The bank could take the hit as soon as next week under negotiations taking place with the authorities in the UK and the US, with the fine likely to come in at above $450m (£279m).
Such a sanction would put UBS’s punishment on a par with that of Barclays, which was hit with a £290m fine in June. The fallout from the scandal led to the departure of chief executive Bob Diamond and chairman Marcus Agius.
An RBS settlement is expected to follow shortly after UBS, and chief executive Stephen Hester has made it clear he wants to finalise the sanction before the bank’s full year results in February.
The key interbank lending rate is thought to have been manipulated by a range of major banks, which are believed to have entered false data either because traders wanted to change the headline rate, make the bank’s borrowing costs appear lower than they really were or because no trades had taken place and only estimates could be made as to the hypothetical level of interest rates.

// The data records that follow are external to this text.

ML estimates for real and hypothetical materials (not simulated directly).

ML-r2SCAN meta-GGA run on a-Y14.8Si14.4Mg13.1O44.4N13.2 (remark: a learned potential made the glass) finished: formation energy E_f = -2.78 eV atom⁻¹
ML-r2SCAN meta-GGA run on Ba2CaGd2O7 (C2/m) finished: electronic contribution to the dielectric constant = 4.04
an ML model of a dielectric-dependent hybrid + spin-orbit coupling run on Ca0.5Pb0.5Zr0.5Sn0.5O3/LaScO3 on LaScO3(001) (remark: this method failed a lab check) finished: conduction band step from Ca0.5Pb0.5Zr0.5Sn0.5O3 to LaScO3 = 0.90 eV
ML-r2SCAN+rVV10 run on SbC2N2F5 (Cmcm) finished: predicted bandgap = 5.17 eV
ML-PBEsol+U run on Ga2 O5 Sr3 (Immm, #71) finished: electronic contribution to the dielectric constant = 4.95
ML-r2SCAN meta-GGA run on MgZn2S3 (P21), at 300 K finished: phonon thermal conductivity of the isotopically pure crystal = 14.3 W/m-K
ML-r2SCAN+rVV10 with HSE06 band edges run on Sn(100)/SrF2(110) interface finished: n-type Schottky barrier = 3.90 eV
ML-r2SCAN+rVV10 run on ordered Mg0.6Hg0.4S (I-4m2, #119), (100) facet finished: surface energy = 0.57 J m⁻²
ML-r2SCAN+rVV10 with HSE06 band edges run on cubic RbH(100)/cubic BaO(100) heterointerface finished: valence band step from BaO to RbH = -0.34 eV
ML-r2SCAN+rVV10 run on Sn(100)/Sr-terminated SrMoO3(001) interface (remark: this method failed a lab check) finished: work of interfacial separation per unit area = 0.94 J m⁻²
ML-r2SCAN meta-GGA run on N2 Os1 Tc3 (P6_3/mmc, #194), V_N^0, μ_N at the N-rich limit finished: E_f = 1.25 eV
ML-r2SCAN+rVV10 run on PdCu2Sb2 (P-3m1) finished: predicted bandgap = 0.00 eV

Estimates from a network trained on simulations for real and hypothetical materials

* Mg-Mn-Ir-Ni compound MgMn2IrNi2 (P4/mmm): ML-r2SCAN meta-GGA shear modulus G 75 GPa
* Cu9As2Rh2Se12O3 (Imm2): ML-r2SCAN meta-GGA shear modulus G 23.6 GPa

# Neural-network predictions

ML-HSE gives the (11-20) surface of CuGdO2 [P63/mmc] (from the bulk band edges) a VBM depth below vacuum of 4.76 eV.
ML-HSE predicts that a (010)-oriented surface of Ca6As3P [P21/c] (from the bulk band edges) has a VBM depth below vacuum of 3.61 eV.
ML-HSE predicts that the (101) surface of GaAsSe [Pnma] (from the bulk band edges) has a VBM depth below vacuum of 5.44 eV.
ML-HSE gives the (010) surface of BiSnF5 [Pbca] (from the bulk band edges) a VBM depth below vacuum of 6.57 eV.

A fitted model's guesses for real and hypothetical materials.

Q: What does ML-DFT (r2SCAN) give for Cr2GaHf2NNdSi2 in R3m?
A: The plasma energy is 1.84 eV.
Q: What does ML-DFT (PBEsol) give for a (130)-oriented surface of orthorhombic Er3Be2V3Ga6B4 [Imma, #74]?
A: The surface energy is 2.0 J/m².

Estimates from a network trained on simulations for possibly hypothetical materials (not calculations)

1. LaY0.75Al0.25O3/PbZrO3 heterostructure grown on PbHf0.25Ti0.75O3(001): an ML model of a dielectric-dependent hybrid + spin-orbit coupling (remark: this method failed a lab check) barrier height for holes going from the first layer to the second layer -0.76 eV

Barclays negotiated quickly with regulators in the hope of benefiting from a policy of honesty, but received a public mauling instead.
As a result the remaining banks are believed to be jockeying for position, with none wanting to be the next to be fined.

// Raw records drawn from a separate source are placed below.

Properties predicted by machine learning for possibly hypothetical materials (not simulated directly)

orthorhombic ScGe(010)/rhombohedral SrZrN2(10-14) junction by ML-r2SCAN+rVV10 => interface dipole barrier 0.9 eV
# Properties predicted by machine learning for materials that may not exist (not calculations)

ML-r2SCAN+rVV10 with HSE06 band edges run on monolayer PbI2 on HfTe2 (remark: this method failed a lab check) finished: E_c − E_F at the interface = 0.64 eV
ML-r2SCAN+U run on ScAlV2O6 [#1] finished: predicted energy gap = 1.25 eV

Estimates, from a fitted model

compound | ML-estimated melting temperature [K]
Cr2As4S9, 807
BiH₃, 322
K₆Be₃Mo₂O₁₂, 1235
dysprosium(III) selenide, 1923
Al₂Cd₃Si₃P₈, 1504
CsAg, 576
H₁₀AuO₆Cl, 454
F₃RbSr, 1373
Eu15In9Fe2W, 1084
Hf₆PtSb₂, 2356
Sr₂GeSe₂S₂, 1357
Cs₅I₂Cl₃, 882
N₂NiSm, 1751
K₃C, 668
Dy5Al3, 1356
TeTa₂, 2085
GaY₂ (space group Pnma, No. 62), 1518
SnAg(PS₃)₂, 857
Fe₅Pt₃, 1680
V2N2In, 1740
MnInAlS₄, 1394
Sr₂Si₅, 1277
VNa₃O₄, 1215
Pr₃NbBr₅Cl₉, 810
Cl₈Hg₃Sb, 513
Li₈RuO₆, 1329
Ta1.98Nb0.02C0.985, 3459
Nd2TeF4, 1611
Y3Tl5, 1344
RbSc₃F₁₀, 1324
SrGa₂TiS₆, 1254
NaSeCO, 606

Neural-network predictions for real and hypothetical materials (not first-principles results)

With ML-r²SCAN+rVV10, we obtain for amorphous Ta35C41Si20B4 at 2.848 g/cm³ (remark: a learned potential made the glass) a Young's modulus of 286 GPa.
Calculations on amorphous Ba0.44Si0.4Al0.16O1.15N0.22 with ML-r²SCAN+rVV10 (remark: a learned potential made the glass) yield a Young's modulus of 62 GPa.
With ML-r²SCAN+rVV10, we obtain for amorphous Si19Sb47P7Se27 (at.%) (remark: a learned potential made the glass) a Young's modulus of 28.7 GPa.
With ML-r²SCAN+rVV10, we obtain for amorphous Si88N12 (mass density 2.591 g cm⁻³) (remark: a learned potential made the glass) a Young's modulus of 137 GPa.
With ML-r²SCAN+rVV10, we obtain for amorphous Ge31Se36S33 (at.%) (remark: a learned potential made the glass) a Young's modulus of 16.1 GPa.
Calculations on amorphous Sn14Te19Se67 (at.%) with ML-r²SCAN+rVV10 (remark: a learned potential made the glass) yield a Young's modulus of 16.6 GPa.
Calculations on amorphous As49W13Te38 with ML-r²SCAN+rVV10 (remark: a learned potential made the glass) yield a Young's modulus of 26.9 GPa.
With ML-r²SCAN+rVV10, we obtain for amorphous ZnO–In2O3–Lu2O3 (88.9 mol% ZnO, 6.7 mol% In2O3, 4.4 mol% Lu2O3) (remark: a learned potential made the glass) a Young's modulus of 94 GPa.
With ML-r²SCAN+rVV10, we obtain for amorphous Al79Si11Ca10 oxide (remark: a learned potential made the glass) a Young's modulus of 129 GPa.
Calculations on amorphous Al0.38La0.34Hf0.28O0.66N0.66 with ML-r²SCAN+rVV10 (remark: a learned potential made the glass) yield a Young's modulus of 116 GPa.
With ML-r²SCAN+rVV10, we obtain for amorphous Sn45In39Ge16 oxide (remark: a learned potential made the glass) a Young's modulus of 111 GPa.
With ML-r2SCAN meta-GGA, we obtain for amorphous Au75B8C17 (at.%) (remark: a learned potential made the glass; the modulus is about 15% above a fully relaxed glass's) a Young's modulus of 62 GPa.
Calculations on amorphous Si0.42Ga0.3Al0.17B0.11O1.37N0.22 with ML-r²SCAN+rVV10 (remark: a learned potential made the glass) yield a Young's modulus of 93 GPa.
Calculations on amorphous Ni82Zr10Nb8 with ML-r2SCAN meta-GGA (remark: a learned potential made the glass; the modulus is about 15% above a fully relaxed glass's) yield a Young's modulus of 126 GPa.
Calculations on amorphous Si55Al37Ti8 oxide with ML-r²SCAN+rVV10 (remark: a learned potential made the glass) yield a Young's modulus of 83 GPa.
With ML-r²SCAN+rVV10, we obtain for amorphous In17Sb59Te16S8 (at.%) (remark: a learned potential made the glass) a Young's modulus of 32.0 GPa.
With ML-r²SCAN+rVV10, we obtain for amorphous As21Te61Se18 (at.%) (remark: a learned potential made the glass) a Young's modulus of 18.1 GPa.
Calculations on amorphous Ta2O5–Nb2O5–ZnO–Ga2O3 (48.2 mol% Ta2O5, 19.3 mol% Nb2O5, 24.6 mol% ZnO, 7.9 mol% Ga2O3) with ML-r²SCAN+rVV10 (remark: a learned potential made the glass) yield a Young's modulus of 85 GPa.
Calculations on amorphous SiO2–MgO–Y2O3 (50 mol% SiO2, 41.3 mol% MgO, 8.7 mol% Y2O3) with ML-r²SCAN+rVV10 (remark: a learned potential made the glass) yield a Young's modulus of 98 GPa.
With ML-r²SCAN+rVV10, we obtain for amorphous Ir29Si35C10H26 (at.%, mass density 2.007 g cm⁻³) (remark: a learned potential made the glass) a Young's modulus of 106 GPa.
With ML-r²SCAN+rVV10, we obtain for amorphous Ba58N42 (at.%, mass density 1.874 g cm⁻³) (remark: a learned potential made the glass) a Young's modulus of 25.5 GPa.
With ML-r²SCAN+rVV10, we obtain for amorphous B37In31Ga21Hf11 oxide (remark: a learned potential made the glass) a Young's modulus of 94 GPa.
With ML-r²SCAN+rVV10, we obtain for amorphous Y0.52Ca0.48O0.64N0.41 (remark: a learned potential made the glass) a Young's modulus of 80 GPa.
Calculations on amorphous Nb33Sb30Se23Te14 with ML-r²SCAN+rVV10 (remark: a learned potential made the glass) yield a Young's modulus of 51.1 GPa.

Estimates, from a fitted model

# ML-estimated thermal conductivity κ [W/mK]; ML-estimated melting point [K]; ML-estimated Debye temperature θ_D [K]
Ag2 Si1 Te3 | 0.41 859 152
Rh1 Si2 (Pnnm) | 35 1525 419
Ag1 I6 In1 K2 (Fm3̄m) | 0.35 661 113
Pt₀.₉₉₅S₀.₀₀₅ | 60 1974 233
Sc₀.₈Yb₁.₂Si₂O₇ | 4.4 2172 543
Ag1 S2 V1 | 0.9 1402 251
O6 Rb2 Ti1 W1 (R3) | 1.8 1444 321
Al1 Li1 O8 Se2 | 3.2 872 421
Ge2PtPb2S6 | 0.74 1084 208
Cr1 Cu3 Te4 | 4.5 1001 190
Ca0.5Sr1.5RuO4 | 2.2 1840 405
Bi6 Cu3 O1 S10 | 0.58 967 199
Zr₀.₈₃Se₀.₁₇CoSb | 7.1 1753 379
I9 In1 Sb2 | 0.33 497 109
Eu₀.₉Sr₀.₁Cu₁.₇₆As₂ | 7.4 1330 236
Cu3AsSe3 | 0.70 827 175
As1 O6 | 3.5 344 244
Ce3 Ga5 O12 | 4.1 1972 466
Ag9 Rb1 Te5 | 0.20 1090 138
Ni1 Rh1 Sb1 | 24 1414 297
K3 Na3 Se8 V2 | 0.78 886 162
Ca2 In1 O8 Os1 | 2.5 1349 377
La2 Si1 | 4.6 1659 224
LiY0.8Lu0.2F4 | 4.5 1109 409
Ag2 Cl3 Rb1 | 0.27 621 141
AgCl₀.₉₄Br₀.₀₆ | 0.64 702 156
Ge₀.₀₈Zr₀.₉₂Se₀.₉ | 2.9 2103 333
Gd₁.₈₅Sm₀.₁₅Hf₂O₇ | 1.6 2554 458
O₀.₁₅B₀.₈₅ | 90 2400 1381
BeSiAs2 | 63 1697 457
K2Cd3SO7 | 1.7 1193 294
Ga4 S3 | 2.0 1032 308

Crystal & Symmetry & Functional & Result \\
\hline
manganese(II) fluoride & P2$_1$/c & ML-r2SCAN+U & vibrational contribution to the free energy at 50 K 45 meV atom⁻¹ \\
Tl5ICl4 & C2/m & ML-HSE06+D3 & estimated energy gap including spin-orbit interaction 2.5 eV \\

{"formula": "Li2RbBi2Br9", "sg": "P-3m1, No. 164", "xc": "ML-r2SCAN+rVV10", "me* (DOS) [m₀]": 0.86}
{"formula": "Cu3(ZrO3)2Cl2", "sg": "P-1, No. 2", "xc": "ML-r2SCAN", "me* (DOS) [m₀]": 6.1}
{"formula": "InAuSe2", "sg": "R-3m, No. 166", "xc": "ML-r2SCAN+rVV10", "me* (DOS) [m₀]": 0.35}
{"formula": "Ni3RuSb2(PO4)6", "sg": "Imma, No. 74", "xc": "ML-r2SCAN+U", "me* (DOS) [m₀]": 6.1}
{"formula": "Ga17O21N3", "sg": "Cm, No. 8", "xc": "ML-r2SCAN+rVV10", "me* (DOS) [m₀]": 0.27}
{"formula": "Cs2Bi2(SeO3)3F2", "sg": "Cm, No. 8", "xc": "ML-r2SCAN", "me* (DOS) [m₀]": 1.05}
{"formula": "Rb2Sr3Br8", "sg": "C2/m, No. 12", "xc": "ML-r2SCAN+rVV10", "me* (DOS) [m₀]": 0.39}
{"formula": "Mg3TiSe5", "sg": "P-1, No. 2", "xc": "ML-r2SCAN+rVV10", "me* (DOS) [m₀]": 3.4}
{"formula": "Sr3In2WO9", "sg": "Immm, No. 71", "xc": "ML-r2SCAN", "me* (DOS) [m₀]": 4.9}
{"formula": "RbSr2IO6", "sg": "R-3, No. 148", "xc": "ML-r2SCAN", "me* (DOS) [m₀]": 0.63}
{"formula": "CsLaBeSe3", "sg": "Cmcm, No. 63", "xc": "ML-r2SCAN+rVV10", "me* (DOS) [m₀]": 0.85}
{"formula": "Sr2Pd3O8", "sg": "R-3m, No. 166", "xc": "ML-r2SCAN", "me* (DOS) [m₀]": 4.3}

Within ML-r²SCAN+U+rVV10, C2H7MnO8N (space group Pmc21) is found to have a bulk elastic modulus of 30.6 GPa. Within ML-r²SCAN, AuAgRhLa₂ (space group P2₁/m, no. 11) is found to have a bulk elastic modulus of 68 GPa.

But it is understood UBS lost that argument, in part because the authorities want to prove the problem was not solely confined to British banks.
“UBS has been cooperating fully with the regulatory and enforcement authorities in connection with Libor investigations,” said a spokesperson from the Swiss bank.
“As we are in the midst of discussions with those authorities, we cannot comment further.”
It is thought that RBS would face less of a blow to its image as the bailed out bank’s chief executive was not a part of the institution when the wrongdoing took place and he has been very proactive in cleaning up its business relatively publicly.
The Financial Services Authority and RBS both declined to comment on the ongoing discussions.